5. Immortal man! thy blood flows freely and fully, and thou standèst a Napoleon; thou reclinest a Shakspeare!-it quickens its movement, and thou liëst a parched and fretful thing, with thy mind furied by the phantoms of fever!—it retards its action but a little, and thou crawlest a crouching, soulless mass, the bright world a blank, dead vision to thine eye. Verily, O man, thou art a glorious and godlike being!

6. Tell life's proudèst tale: what is it? A few attempts successless; a few crushed or mōldered hopes; much paltry fretting; a little sleep, and the story is concluded; the curtain falls -the farce is over. The world is not a place to live in, but to die in. It is a house that has but two chambers; a lazar and a charnel--room only for the dying and the dead. There is not a spot on the broad earth on which man can plant his foot and affirm with confidence, "No mortal sleeps beneath!"

7. Seeing then that these things are, what shall we say? Shall we exclaim with the gay-hearted Grecian, "Drink to-day, for tomorrow we are not?" Shall we calmly float down the current, smiling if we can, silent when we must, lulling cares to sleep by the music of gentle enjoyment, and passing dream-like through a land of dreams? No! dream-like as is our life, there is in it one reality—our DUTY. Let us cling to that, and distress may overwhelm, but can not disturb us-may destroy, but can not hurt us the bitterness of earthly things and the shortness of earthly life will cease to be evils, and begin to be blessings.

### WORK ORDER
Say whether each statement agrees with the text on life and death above, answering yes or no and quoting the deciding words. (a) The world is a house with three chambers; (b) duty is the one reality in our life; (c) the world is a place to live in.

### DATASET EXCERPT
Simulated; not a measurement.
{"reaction": "CH3CH2OH + Si(OCH3)(OSiH3)3 → Si(OH)(OSiH3)3 + CH3CH2OCH3", "site": "Si(OCH3)(OSiH3)3 stands for a methoxy group. The surface is silica.", "what": "Exchange. It breaks H–O and C–O, and makes H–O and C–O.", "about": "In area-selective deposition, unwanted growth often starts at a few sites or flaws of the surface that should stay bare. This is one first reaction at such a site, of a precursor, a fragment of one, an inhibitor, a co-reactant or a by-product. The second reactant is a small molecule that stands for one site of a surface, and its other groups only cap the bonds that would go on into the solid. It's free in the gas, so it lacks the solid's stiffness, crowding and neighbouring sites, and a cap that bends round and binds can set a value or a trend. Each molecule is taken as a monomer, though some dimerise, as many of Al's do. The entropies and rates are those of two free molecules, so they don't give a chance of sticking to a surface. The reaction was listed by rule, so the same pair may react faster in another way, and its molecules may never have been made. A complex may be held by a cap, and needn't be the lowest. Formulas show which atoms were joined at the start, and no multiple bonds.", "method": {"program": "PySCF 2.15.1, in Gaussian basis sets with density fitting. Elements beyond Kr have scalar-relativistic core potentials, and lighter ones no relativity.", "search": "The learned potential OrbMol-v2 searched each molecule's shapes, conformers and spins. It sought the path from random guesses with the bonds half made, and by drawing the free molecules together, and followed each saddle down on both sides. Isomers of one complex are taken to interconvert freely.", "structures": "The lowest few forms of each molecule and the lowest path's saddles were relaxed in ωB97X-D3(BJ), in def2-TZVP with def2-SVP on C and H. So were that path's intermediates, and the reactants' complex and the deepest one where the potential binds them by over 34 kJ/mol, in one whole spin. That functional also gave the harmonic vibrations (by finite differences), the dipoles, the Hirshfeld charges and the Mayer bond orders.", "energies": "Single points on those structures in def2-TZVPD, with no counterpoise correction. ωB97M-V is the main method, and each molecule has the spin that is lowest in it. Open shells are unrestricted, and so is a singlet saddle or d complex where ωB97X-D3(BJ) finds that lower. Those states were tested for stability only in that functional, from which the others start. r²SCAN has no exact exchange, and usually puts barriers too low. Spin–orbit coupling is left out, but for the levels of free O, OH and halogen atoms, which are from separate first-order PBE0 runs in our DFT code.", "CCSD(T)": "On restricted Hartree–Fock orbitals with a frozen core, in def2-TZVPP, plus MP2's change on going to def2-QZVPP. It isn't extrapolated to a complete basis. Transition metals' outer s and p shells, and the d shells of Ga to Br and In to I, are correlated in these valence bases with no counterpoise correction, which overbinds their saddles and complexes (by 9 to 26 kJ/mol, or 16 to 39%, in three tests in MP2).", "thermal_terms": "Ideal gases at 1 bar, of rigid rotors with unscaled harmonic vibrations, each in one conformer. The entropy of modes under about 100 cm⁻¹ is damped by Grimme's formula. All the methods share these terms.", "rates": "Transition-state theory from the free reactants over each saddle, with Eckart's tunnelling. That is in series with their meeting, as hard spheres 5 Å across, and with the products' parting, by detailed balance with such a meeting (or for a single product, with its falling apart at kT/h). They're forward rates, in the limit of high pressure, with any complex in a steady state. An error of 10 kJ/mol changes one eightfold at 300 °C. The shared entropies' error can be tenfold too, and isn't in the spread."}, "known_errors": ["Against measurements on small molecules, ωB97M-V missed three of our five marks. Its reaction enthalpies are off by 7 kJ/mol on average (8%) in 27 cases with no transition metal, which passed, and by 20 (24%) in 14 with one, which missed. Its 16 rates of abstraction are off threefold on average, which passed. Its 12 other rates are off twentyfold, and their changes between like cases by 106%, which missed. The worst are its only two of transition metals: Ti(NMe2)4 with NH3 is ten million times too slow, for no known reason, and Fe(CO)4 with H2, which changes spin, 20,000 times too fast. Its 20 activation energies are off by 7 kJ/mol (42%), which missed. In that order CCSD(T), which lacks that Ti case, is off by 6%, 16%, elevenfold, eightfold and 21%. Four more cases have no calculated rate. Nearly all the rates are of silanes and germanes, and none is of Mo, W, Ru, Rh or Ir, nor of an exchange between centres, a silylation, an addition to an oxo or a transfer of O.", "In 47 random cases with a rate, most of them small, a separate search from other random starts gave one over ten times higher in 1 (2%), by 300,000 times, and over ten times lower in 2.", "No site's model was checked against a measurement on a surface. In a test, further searches lowered about 2% of the saddles, by 8 to 58 kJ/mol, and 5% of the metals' products, by 7 to 70 kJ/mol (4 to over 60% of the reaction's enthalpy), mostly by closing a ring through an O or N. So a small difference between two sites may be chance."], "molecules": {"CH3CH2OH": {"spin": "singlet", "reacting_bonds": ["H–O 0.96 Å, order 0.98"], "dipole_D": 1.66, "symmetry_number": 1}, "Si(OCH3)(OSiH3)3": {"spin": "singlet", "reacting_bonds": ["C–O 1.42 Å, order 0.87"], "charges_e": ["C -0.02"], "dipole_D": 1.13, "symmetry_number": 1}, "Si(OH)(OSiH3)3": {"spin": "singlet", "reacting_bonds": ["H–O 0.96 Å, order 0.93"], "dipole_D": 0.85, "symmetry_number": 1}, "CH3CH2OCH3": {"spin": "singlet", "reacting_bonds": ["C–O 1.41 Å, order 0.94"], "charges_e": ["C -0.04"], "dipole_D": 1.3, "symmetry_number": 1}}, "reaction_enthalpy_at_298_K_kJ_mol": {"ωB97M-V": -16.3, "PW6B95-D3(BJ)": -15.7, "PBE0-D3(BJ)": -16.3, "r²SCAN-D4": -18.1, "CCSD(T)": -17.7, "range": "2.4 kJ/mol, 14% of their mean size", "signs": "agree"}, "of_which_zero_point_kJ_mol": -0.8, "reaction_entropy_at_298_K_J_mol_K": -2.4, "ωB97M-V_reaction_free_energy_at_1_bar_kJ_mol": {"100 °C": -15.8, "200 °C": -16.2, "300 °C": -16.8, "400 °C": -17.4}, "paths": [{"whole_spin": "singlet", "tries": 248, "path": "The lowest found. A lower one may exist.", "stages": [{"saddle_between": "the reactants' complex and the products' complex, by descents on the potential, whose saddle is like this one", "imaginary_mode_cm-1": "689i", "enthalpy_over_the_free_reactants_at_298_K_kJ_mol": {"ωB97M-V": 268.0, "PW6B95-D3(BJ)": 266.5, "PBE0-D3(BJ)": 264.3, "r²SCAN-D4": 239.0, "range": "29.0 kJ/mol, 11% of their mean size", "signs": "agree"}, "of_which_zero_point_kJ_mol": -1.4, "entropy_at_298_K_J_mol_K": -185.9, "parting": ["H–O 1.01 Å, order 0.83", "C–O 2.11 Å, order 0.36"], "forming": ["H–O 1.50 Å, order 0.16", "C–O 2.09 Å, order 0.37"], "charge_on_the_first_reactants_atoms_e": 0.1, "structure_Å": "C 0.00 0.00 0.00; H -0.66 0.09 0.88; H 0.32 -1.05 -0.10; H -0.58 0.28 -0.89; C 1.20 0.92 0.15; H 1.78 0.66 1.05; H 0.87 1.97 0.25; O 2.09 0.79 -0.97; H 1.68 1.28 -1.75; C 3.35 2.45 -1.13; H 3.96 2.06 -1.93; H 3.56 2.06 -0.13; H 3.13 3.52 -1.16; O 1.75 2.58 -2.51; Si 0.66 3.72 -2.31; O 0.19 4.35 -3.74; Si 0.74 4.06 -5.26; H 0.01 4.97 -6.18; H 0.48 2.66 -5.66; H 2.20 4.34 -5.36; O -0.72 3.19 -1.57; Si -2.26 3.00 -2.11; H -3.00 2.23 -1.09; H -2.91 4.32 -2.31; H -2.27 2.25 -3.40; O 1.24 4.91 -1.35; Si 0.48 5.81 -0.20; H 0.31 5.01 1.05; H -0.85 6.27 -0.67; H 1.34 6.99 0.10"}], "lowest_complexes_found": [{"what": "the products' complex", "enthalpy_over_the_free_reactants_at_298_K_kJ_mol": {"ωB97M-V": -54.0, "PW6B95-D3(BJ)": -52.9, "PBE0-D3(BJ)": -53.4, "r²SCAN-D4": -55.6, "range": "2.7 kJ/mol, 5% of their mean size", "signs": "agree"}, "entropy_at_298_K_J_mol_K": -185.8, "parting": ["H–O 1.79 Å, order 0.06", "C–O 3.67 Å, order 0.00"], "forming": ["H–O 0.98 Å, order 0.90", "C–O 1.42 Å, order 0.91"], "charge_on_the_first_reactants_atoms_e": 0.17}, {"what": "the reactants' complex", "enthalpy_over_the_free_reactants_at_298_K_kJ_mol": {"ωB97M-V": -32.3, "PW6B95-D3(BJ)": -30.9, "PBE0-D3(BJ)": -28.3, "r²SCAN-D4": -30.1, "range": "4.0 kJ/mol, 13% of their mean size", "signs": "agree"}, "entropy_at_298_K_J_mol_K": -187.3, "parting": ["H–O 0.97 Å, order 0.94", "C–O 1.42 Å, order 0.87"], "forming": ["H–O 2.08 Å, order 0.03", "C–O 3.78 Å, order 0.00"], "charge_on_the_first_reactants_atoms_e": 0.11}]}], "rates": {"°C": [100, 200, 300, 400], "log10_rate_constant_cm3_per_molecule_and_s": {"ωB97M-V": [-53.5, -45.5, -40.2, -36.5], "PW6B95-D3(BJ)": [-53.3, -45.3, -40.1, -36.3], "PBE0-D3(BJ)": [-53.0, -45.1, -39.9, -36.2], "r²SCAN-D4": [-49.5, -42.3, -37.6, -34.2], "range": [4.0, 3.2, 2.6, 2.3]}, "ωB97M-V_log10_chance_per_collision": [-44.1, -36.1, -30.9, -27.1], "ωB97M-V_limited_at_300_°C_by": "a saddle", "ωB97M-V_tunnelling_factor_at_the_highest_saddle": [1.4, 1.2, 1.1, 1.1]}, "run_times": ["search over shapes, conformers and spins, with the learned potential OrbMol-v2, 4 runs (9 to 21 atoms): 17 to 102 s each on 4 vCPUs (AMD EPYC, Intel Xeon).", "ωB97X-D3(BJ) relaxations and vibrations, and single points in four functionals, in PySCF, 2 runs (9 to 12 atoms): 112 to 178 s each on 4 vCPUs (Intel Xeon).", "ωB97X-D3(BJ) relaxations and vibrations, and single points in four functionals, in PySCF, 2 runs (18 to 21 atoms): 841 to 1,387 s each on 16 vCPUs (AMD EPYC).", "search for a reaction's path, with the learned potential OrbMol-v2, 2 runs (30 atoms): 1,719 to 2,275 s each on 16 vCPUs (AMD EPYC).", "ωB97X-D3(BJ) saddle search and vibrations, and single points in four functionals, in PySCF (30 atoms): 2,707 s on 32 vCPUs (AMD EPYC).", "ωB97X-D3(BJ) relaxation of a complex, its vibrations, and single points in four functionals, in PySCF, 2 runs (30 atoms): 2,960 to 3,445 s each on 32 vCPUs (Intel Xeon).", "CCSD(T) in a triple-zeta basis, and MP2 in that and a quadruple-zeta one, in PySCF (9 atoms): 73 s on 4 vCPUs (Intel Xeon).", "CCSD(T) in a triple-zeta basis, and MP2 in that and a quadruple-zeta one, in PySCF, 2 runs (18 to 21 atoms): 2,773 to 4,379 s each on 32 vCPUs (AMD EPYC, Intel Xeon).", "CCSD(T) in a triple-zeta basis, and MP2 in that and a quadruple-zeta one, in PySCF (12 atoms): 235 s on 8 vCPUs (AMD EPYC)."]}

### RESPONSE BELOW
(a) No: "It is a house that has but two chambers".
(b) Yes: "dream-like as is our life, there is in it one reality—our DUTY".
(c) No: "The world is not a place to live in, but to die in".